*PROBLEM REQUIREMENTS*: In the email thread on FLIP-168 below, what does the newly added configuration control?

*SELECTED TEXT*:
-------
Re: Re: [DISCUSS] FLIP-168: Speculative execution for Batch Job

Zhu Zhu Tue, 10 May 2022 21:30:48 -0700

Hi everyone,

According to the discussion and updates of the blocklist
mechanism[1] (FLIP-224), I have updated FLIP-168 to make
decision on itself to block identified slow nodes. A new
configuration is also added to control how long a slow
node should be blocked.


[1] https://lists.apache.org/thread/fngkk52kjbc6b6v9nn0lkfq6hhsbgb1h

Thanks,
Zhu

Zhu Zhu <[email protected]> 于2022年4月29日周五 14:36写道：
>
> Thank you for all the feedback!
>
> @Guowei Ma
> Here's my thoughts for your questions:
> >> 1. How to judge whether the Execution Vertex belongs to a slow task.
-------
*EXTRACTED RECORDS*:

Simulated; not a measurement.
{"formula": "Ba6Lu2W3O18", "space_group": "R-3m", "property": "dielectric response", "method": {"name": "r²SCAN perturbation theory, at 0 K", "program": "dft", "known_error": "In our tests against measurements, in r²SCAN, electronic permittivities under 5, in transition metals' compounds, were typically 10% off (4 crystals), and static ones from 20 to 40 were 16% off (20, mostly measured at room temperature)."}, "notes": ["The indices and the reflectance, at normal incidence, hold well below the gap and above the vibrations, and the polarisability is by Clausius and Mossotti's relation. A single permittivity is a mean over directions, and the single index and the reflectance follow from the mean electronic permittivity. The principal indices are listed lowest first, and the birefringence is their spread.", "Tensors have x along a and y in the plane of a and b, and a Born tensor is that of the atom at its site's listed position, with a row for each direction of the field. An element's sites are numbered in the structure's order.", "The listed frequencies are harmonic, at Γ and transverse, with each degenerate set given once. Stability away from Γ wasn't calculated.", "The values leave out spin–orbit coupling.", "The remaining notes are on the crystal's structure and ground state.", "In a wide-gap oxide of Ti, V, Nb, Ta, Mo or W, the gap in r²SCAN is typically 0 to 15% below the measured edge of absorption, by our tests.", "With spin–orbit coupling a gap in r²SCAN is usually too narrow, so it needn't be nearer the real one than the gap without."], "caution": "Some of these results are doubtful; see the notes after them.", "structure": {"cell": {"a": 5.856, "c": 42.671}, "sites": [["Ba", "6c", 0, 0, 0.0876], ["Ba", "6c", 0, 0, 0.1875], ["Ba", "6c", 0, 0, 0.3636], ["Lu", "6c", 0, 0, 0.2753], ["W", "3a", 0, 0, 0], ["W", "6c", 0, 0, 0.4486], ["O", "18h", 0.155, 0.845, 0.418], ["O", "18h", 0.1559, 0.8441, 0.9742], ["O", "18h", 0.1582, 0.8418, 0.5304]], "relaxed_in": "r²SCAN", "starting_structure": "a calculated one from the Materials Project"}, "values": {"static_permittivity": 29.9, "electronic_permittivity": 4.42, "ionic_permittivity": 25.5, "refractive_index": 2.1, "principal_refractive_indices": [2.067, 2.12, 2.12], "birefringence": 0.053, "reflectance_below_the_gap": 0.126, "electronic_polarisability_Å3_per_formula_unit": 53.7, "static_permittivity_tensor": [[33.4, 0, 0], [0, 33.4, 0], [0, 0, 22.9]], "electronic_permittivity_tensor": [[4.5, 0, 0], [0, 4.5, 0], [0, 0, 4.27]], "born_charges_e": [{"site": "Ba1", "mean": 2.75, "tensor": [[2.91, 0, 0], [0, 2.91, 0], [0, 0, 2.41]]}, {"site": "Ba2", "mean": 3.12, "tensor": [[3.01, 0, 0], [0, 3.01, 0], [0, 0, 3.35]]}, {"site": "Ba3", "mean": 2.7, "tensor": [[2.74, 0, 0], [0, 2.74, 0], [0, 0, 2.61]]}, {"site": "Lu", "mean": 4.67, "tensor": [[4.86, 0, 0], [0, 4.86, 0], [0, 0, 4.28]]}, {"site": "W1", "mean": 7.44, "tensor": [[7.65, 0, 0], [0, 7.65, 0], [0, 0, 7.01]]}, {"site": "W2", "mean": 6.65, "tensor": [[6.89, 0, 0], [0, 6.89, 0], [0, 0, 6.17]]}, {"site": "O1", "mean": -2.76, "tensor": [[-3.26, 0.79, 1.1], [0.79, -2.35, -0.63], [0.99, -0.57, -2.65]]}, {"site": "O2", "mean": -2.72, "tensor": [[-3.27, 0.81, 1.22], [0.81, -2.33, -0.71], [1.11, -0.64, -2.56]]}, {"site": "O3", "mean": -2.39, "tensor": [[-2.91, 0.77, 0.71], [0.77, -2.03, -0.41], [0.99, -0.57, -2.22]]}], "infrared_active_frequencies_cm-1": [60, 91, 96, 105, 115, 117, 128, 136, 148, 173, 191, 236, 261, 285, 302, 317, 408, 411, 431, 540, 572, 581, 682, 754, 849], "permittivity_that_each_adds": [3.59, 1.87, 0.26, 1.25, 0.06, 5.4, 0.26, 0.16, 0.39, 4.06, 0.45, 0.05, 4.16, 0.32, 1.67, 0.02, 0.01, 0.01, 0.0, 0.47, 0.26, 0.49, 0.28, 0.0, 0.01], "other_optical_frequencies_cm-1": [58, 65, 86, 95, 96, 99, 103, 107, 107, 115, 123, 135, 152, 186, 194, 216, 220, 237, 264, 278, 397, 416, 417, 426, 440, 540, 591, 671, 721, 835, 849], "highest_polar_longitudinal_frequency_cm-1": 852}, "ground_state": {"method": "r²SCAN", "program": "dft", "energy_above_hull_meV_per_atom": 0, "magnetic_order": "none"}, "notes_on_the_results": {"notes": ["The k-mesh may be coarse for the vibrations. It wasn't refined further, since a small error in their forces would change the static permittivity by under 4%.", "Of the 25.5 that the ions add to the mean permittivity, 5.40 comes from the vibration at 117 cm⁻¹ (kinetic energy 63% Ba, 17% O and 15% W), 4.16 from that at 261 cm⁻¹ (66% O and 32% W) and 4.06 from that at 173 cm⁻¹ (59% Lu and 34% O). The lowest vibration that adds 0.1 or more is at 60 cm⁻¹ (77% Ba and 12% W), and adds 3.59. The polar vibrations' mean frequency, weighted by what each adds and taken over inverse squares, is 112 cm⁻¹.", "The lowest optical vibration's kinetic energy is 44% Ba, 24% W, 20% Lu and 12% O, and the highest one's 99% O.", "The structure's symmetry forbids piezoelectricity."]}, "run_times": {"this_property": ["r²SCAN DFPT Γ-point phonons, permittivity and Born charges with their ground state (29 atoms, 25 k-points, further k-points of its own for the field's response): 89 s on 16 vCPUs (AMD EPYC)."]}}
-------
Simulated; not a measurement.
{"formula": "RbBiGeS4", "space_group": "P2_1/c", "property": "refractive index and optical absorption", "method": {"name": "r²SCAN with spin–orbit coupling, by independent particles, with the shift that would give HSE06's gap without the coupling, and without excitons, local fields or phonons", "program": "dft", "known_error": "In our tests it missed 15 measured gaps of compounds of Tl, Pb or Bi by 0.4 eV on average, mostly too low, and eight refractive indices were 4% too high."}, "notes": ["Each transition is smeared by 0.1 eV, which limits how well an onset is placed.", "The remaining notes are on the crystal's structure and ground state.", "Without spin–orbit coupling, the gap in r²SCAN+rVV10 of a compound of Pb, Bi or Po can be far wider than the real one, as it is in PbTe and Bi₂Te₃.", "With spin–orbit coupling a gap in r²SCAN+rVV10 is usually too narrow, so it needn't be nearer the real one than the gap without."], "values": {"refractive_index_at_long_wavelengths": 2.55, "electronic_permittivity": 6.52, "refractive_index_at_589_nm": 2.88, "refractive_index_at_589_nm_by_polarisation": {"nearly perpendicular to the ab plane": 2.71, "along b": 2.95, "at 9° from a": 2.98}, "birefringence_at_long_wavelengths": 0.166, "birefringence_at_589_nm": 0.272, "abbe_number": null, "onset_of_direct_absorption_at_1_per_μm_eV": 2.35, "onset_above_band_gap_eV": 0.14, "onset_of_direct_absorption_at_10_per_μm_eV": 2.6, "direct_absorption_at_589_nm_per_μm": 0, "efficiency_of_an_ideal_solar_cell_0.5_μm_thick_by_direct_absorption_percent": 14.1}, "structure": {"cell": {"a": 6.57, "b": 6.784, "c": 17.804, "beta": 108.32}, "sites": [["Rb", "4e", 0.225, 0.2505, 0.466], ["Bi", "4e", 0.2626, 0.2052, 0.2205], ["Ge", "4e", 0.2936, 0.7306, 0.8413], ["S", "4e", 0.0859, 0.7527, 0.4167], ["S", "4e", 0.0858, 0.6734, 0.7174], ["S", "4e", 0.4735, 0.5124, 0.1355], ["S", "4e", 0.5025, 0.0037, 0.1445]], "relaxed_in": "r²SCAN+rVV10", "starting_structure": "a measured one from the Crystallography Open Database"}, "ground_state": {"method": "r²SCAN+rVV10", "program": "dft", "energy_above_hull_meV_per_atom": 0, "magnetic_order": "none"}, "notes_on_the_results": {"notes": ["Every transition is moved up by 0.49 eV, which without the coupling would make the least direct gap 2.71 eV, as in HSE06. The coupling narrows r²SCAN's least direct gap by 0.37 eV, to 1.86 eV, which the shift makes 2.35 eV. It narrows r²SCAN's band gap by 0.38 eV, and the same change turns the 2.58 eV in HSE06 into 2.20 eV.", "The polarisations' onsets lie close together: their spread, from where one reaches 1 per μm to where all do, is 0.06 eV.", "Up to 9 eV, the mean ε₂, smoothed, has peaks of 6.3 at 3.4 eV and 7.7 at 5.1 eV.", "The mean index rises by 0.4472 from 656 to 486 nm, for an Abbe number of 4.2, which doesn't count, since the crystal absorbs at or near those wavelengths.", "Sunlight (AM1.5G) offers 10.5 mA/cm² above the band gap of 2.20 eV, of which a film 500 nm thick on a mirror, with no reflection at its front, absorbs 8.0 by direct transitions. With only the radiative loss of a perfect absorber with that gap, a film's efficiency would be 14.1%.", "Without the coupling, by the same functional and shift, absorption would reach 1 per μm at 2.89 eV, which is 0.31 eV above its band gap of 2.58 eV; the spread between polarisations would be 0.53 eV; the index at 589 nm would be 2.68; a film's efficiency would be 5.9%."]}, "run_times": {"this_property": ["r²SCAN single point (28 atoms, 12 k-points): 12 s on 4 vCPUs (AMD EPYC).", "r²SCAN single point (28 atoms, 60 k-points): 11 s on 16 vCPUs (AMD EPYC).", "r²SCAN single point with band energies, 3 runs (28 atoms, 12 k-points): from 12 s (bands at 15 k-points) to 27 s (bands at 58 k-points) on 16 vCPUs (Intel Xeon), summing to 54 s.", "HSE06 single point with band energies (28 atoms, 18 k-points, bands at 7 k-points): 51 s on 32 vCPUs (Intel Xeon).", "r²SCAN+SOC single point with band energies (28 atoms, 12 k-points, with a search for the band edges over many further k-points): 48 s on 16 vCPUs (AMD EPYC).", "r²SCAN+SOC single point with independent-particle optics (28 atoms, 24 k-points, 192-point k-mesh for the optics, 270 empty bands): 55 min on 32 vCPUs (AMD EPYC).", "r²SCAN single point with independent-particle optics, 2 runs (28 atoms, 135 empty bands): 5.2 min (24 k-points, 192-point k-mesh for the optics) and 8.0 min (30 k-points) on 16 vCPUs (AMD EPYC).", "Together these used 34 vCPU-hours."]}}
-------
*ANSWER BOX*: How long a slow node should be blocked.